Please introduce yourself.
My name is Amy Perrier, I’m a crafter of many things, but what I enjoy doing most is string art. I grew-up in Folsom CA, which was made famous by the Johnny Cash song Folsom Prison Blues. I have been living in San Francisco in Bernal Heights for the past 6 years.
What do you make or do?
I make string art, light-up letters, recycled art and furniture.
Where can we find your creations?
I sell my items online at www.etsy.com/shop/BernalBurrow. I’m in a couple of boutiques through out the city : Local Take and SF Art Attack, you can also find me at some local craft fairs, yelp and wedding events.
Is there an interesting story behind the name of your business?
It took me a long time to come up with my business name. I didn’t start creating any art until I moved to San Francisco, so the city in general was a huge influence and motivator. I wanted something that payed homage to my inspiration. I’m absolutely in love with my neighborhood Bernal Heights and it’s where I make all my creations. I was working one day non-stop in my art room and the time flew by. I was thinking how I feel like a little rabbit working away in my burrow, thus the name Bernal Burrow came to me.
How long have you been creating and is it your full-time job?
I started making and selling my crafts 4 years ago, I quit my full-time job a year and a half ago. I do work part-time as a legal assistant to bring in some extra income.
When you’re not making things, what do you do?
When I’m not making things I love riding my bike and exploring the city. I love taking drives along highway 1 and stopping at all the cute coastal towns.
Is creativity a luxury or a necessity for you?
Creating art has become a necessity, sometimes I have ideas in my head for years, but just don’t have the time to pursue them. When I do finally get to them and they turn out amazing or sometimes not so good, I feel like I can finally move on to the next project. It is a luxury that I am able to afford to make art and live in San Francisco. Luxury or just lucky…. maybe a little of both.

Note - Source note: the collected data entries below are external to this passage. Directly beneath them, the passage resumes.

Relaxed structures: Fe3Pt

In Fe3Pt, one Pt atom in 8 was replaced by Si, Nb or W. All runs used one cell of 32 atoms, in which the atoms and the lattice relaxed.

Si substituting for Pt in Fe3Pt (Pm-3m), 1 in 8, spin-polarized, relaxed in PBEsol:
{"group": "Pm-3m", "cell": {"a": 7.301}, "sites": [["Fe", "12i", 0, 0.2449, 0.2449], ["Fe", "12j", 0.2487, 0.2487, 0.5], ["Pt", "1b", 0.5, 0.5, 0.5], ["Pt", "3c", 0, 0.5, 0.5], ["Pt", "3d", 0, 0, 0.5], ["Si", "1a", 0, 0, 0]]}

Si substituting for Pt in Fe3Pt (Pm-3m), 1 in 8, spin-polarized, relaxed in r2SCAN:
{"group": "Pm-3m", "cell": {"a": 7.45}, "sites": [["Fe", "12i", 0, 0.2451, 0.2451], ["Fe", "12j", 0.2484, 0.2484, 0.5], ["Pt", "1b", 0.5, 0.5, 0.5], ["Pt", "3c", 0, 0.5, 0.5], ["Pt", "3d", 0, 0, 0.5], ["Si", "1a", 0, 0, 0]]}

Nb substituting for Pt in Fe3Pt (Pm-3m), 1 in 8, spin-polarized, relaxed in PBEsol:
{"group": "Pm-3m", "cell": {"a": 7.337}, "sites": [["Fe", "12i", 0, 0.251, 0.251], ["Fe", "12j", 0.2504, 0.2504, 0.5], ["Nb", "1a", 0, 0, 0], ["Pt", "1b", 0.5, 0.5, 0.5], ["Pt", "3c", 0, 0.5, 0.5], ["Pt", "3d", 0, 0, 0.5]]}

Nb substituting for Pt in Fe3Pt (Pm-3m), 1 in 8, spin-polarized, relaxed in r2SCAN:
{"group": "Pm-3m", "cell": {"a": 7.503}, "sites": [["Fe", "12i", 0, 0.2532, 0.2532], ["Fe", "12j", 0.2506, 0.2506, 0.5], ["Nb", "1a", 0, 0, 0], ["Pt", "1b", 0.5, 0.5, 0.5], ["Pt", "3c", 0, 0.5, 0.5], ["Pt", "3d", 0, 0, 0.5]]}

W substituting for Pt in Fe3Pt (Pm-3m), 1 in 8, spin-polarized, relaxed in PBEsol:
{"group": "Pm-3m", "cell": {"a": 7.319}, "sites": [["Fe", "12i", 0, 0.2484, 0.2484], ["Fe", "12j", 0.2494, 0.2494, 0.5], ["Pt", "1b", 0.5, 0.5, 0.5], ["Pt", "3c", 0, 0.5, 0.5], ["Pt", "3d", 0, 0, 0.5], ["W", "1a", 0, 0, 0]]}

W substituting for Pt in Fe3Pt (Pm-3m), 1 in 8, spin-polarized, relaxed in r2SCAN:
{"group": "Pm-3m", "cell": {"a": 7.484}, "sites": [["Fe", "12i", 0, 0.2505, 0.2505], ["Fe", "12j", 0.2499, 0.2499, 0.5], ["Pt", "1b", 0.5, 0.5, 0.5], ["Pt", "3c", 0, 0.5, 0.5], ["Pt", "3d", 0, 0, 0.5], ["W", "1a", 0, 0, 0]]}
Ru 7.54 3.482 10.11
Ru -0.9 5.89 10.108
Si 1.724 5.937 10.134
Si 6.71 6.008 10.122
Ru 5.878 1.076 10.175
Si 0.053 3.545 10.177
Si 5.01 3.643 10.189
Ru 0.784 8.269 10.217
Si -1.771 8.405 10.194
Si 3.471 8.307 10.27
Ru 2.395 0.144 12.065
Ru -0.731 2.265 12.064
Ru 4.071 2.457 12.059
Ru 0.996 4.742 12.071
Ru 5.979 4.86 12.076
Ru 7.53 7.108 12.077
Si 1.856 9.403 12.148
Si 6.569 2.547 12.2
Ru 2.612 7.04 12.17
Si -0.277 7.282 12.208
Ru 4.368 9.565 12.165
Si -1.522 4.636 12.303
Si 1.627 2.462 12.813
Si 3.523 4.76 12.83
Si 6.802 9.437 12.836
Si 4.481 7.596 13.527
O 4.547 0.362 13.639
O 7.163 2.056 13.745
O 5.916 6.568 13.736
O 0.44 6.935 13.737
O -1.647 4.768 13.994
O 1.583 2.49 14.505
O 3.705 4.633 14.524
O -3.135 9.326 14.526
H 6.175 0.304 14.929
H 5.488 2.488 14.944
C 6.577 2.632 14.936
H -0.835 3.089 14.931
H 0.195 4.537 14.945
C -0.289 7.279 14.939
H 1.774 8.432 14.939
C 1.759 9.522 14.884
H 6.778 3.706 14.955
C -0.84 4.182 15.01
H -1.235 6.731 14.962
H -0.515 8.354 14.961
H 7.186 5.684 15.073
C 6.297 6.311 15.12
O 4.149 7.883 15.111
H 8.625 0.611 15.215
H 2.326 6.054 15.189
H 2.438 0.774 15.301
H 3.49 2.239 15.286
C 2.462 1.869 15.421
C 9.668 0.44 15.527
C 2.816 5.121 15.513
H 5.479 5.78 15.621
H 6.527 7.265 15.608
H 4.554 0.37 15.709
H -0.017 1.411 15.745
H 2.039 4.373 15.731
H 7.033 2.146 15.811
H 0.33 7.001 15.805
H -1.263 4.475 15.988
H 2.131 2.117 16.445
H 3.388 5.313 16.436
H 6.292 9.403 16.447
C 3.928 8.002 16.48
H 2.932 7.611 16.748
H 3.972 9.062 16.783
H 4.685 7.445 17.059

A slab (C9H27O9Ru32Si32), relaxed in rev-vdW-DF2 with the first 32 atoms held:
109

What obstacles have you had to overcome to lead a creative life?
I didn’t tell my parents for over a year that I quit my day job to pursue my crafts. I didn’t want them to worry and I didn’t want them to be disappointed in me. They still give me grief about not having a full-time job or benefits, but I just ignore it, because what it comes down to is that I’m happy doing what I’m doing. Now my biggest obstacle is competing with the big box stores. It seems like everyone these days sells some sort of light up letter, so business has slowed, but that just pushes me to come up with new ideas.
Did someone in your family, a friend or teacher introduce you to your creative side or have they helped you along the way?
My grandfather started making string art in the 60’s and never stopped until his death in 2014. He lived in NYC and on the weekends sold his art in Central Park. Unfortunately, he wasn’t that close with my family, but I was always in awe of his art work. My parents used to make Christmas Crafts every year and sell them at the local craft fair. I loved the whole scene, it was so much fun helping them and selling. I looked forward to it every year.
What would be your perfect day off?
My perfect day off would be not having any orders to worry about and creating something that’s been on my mind for quite sometime. Then taking a walk up Bernal Hill and getting a bite to eat on Cortland.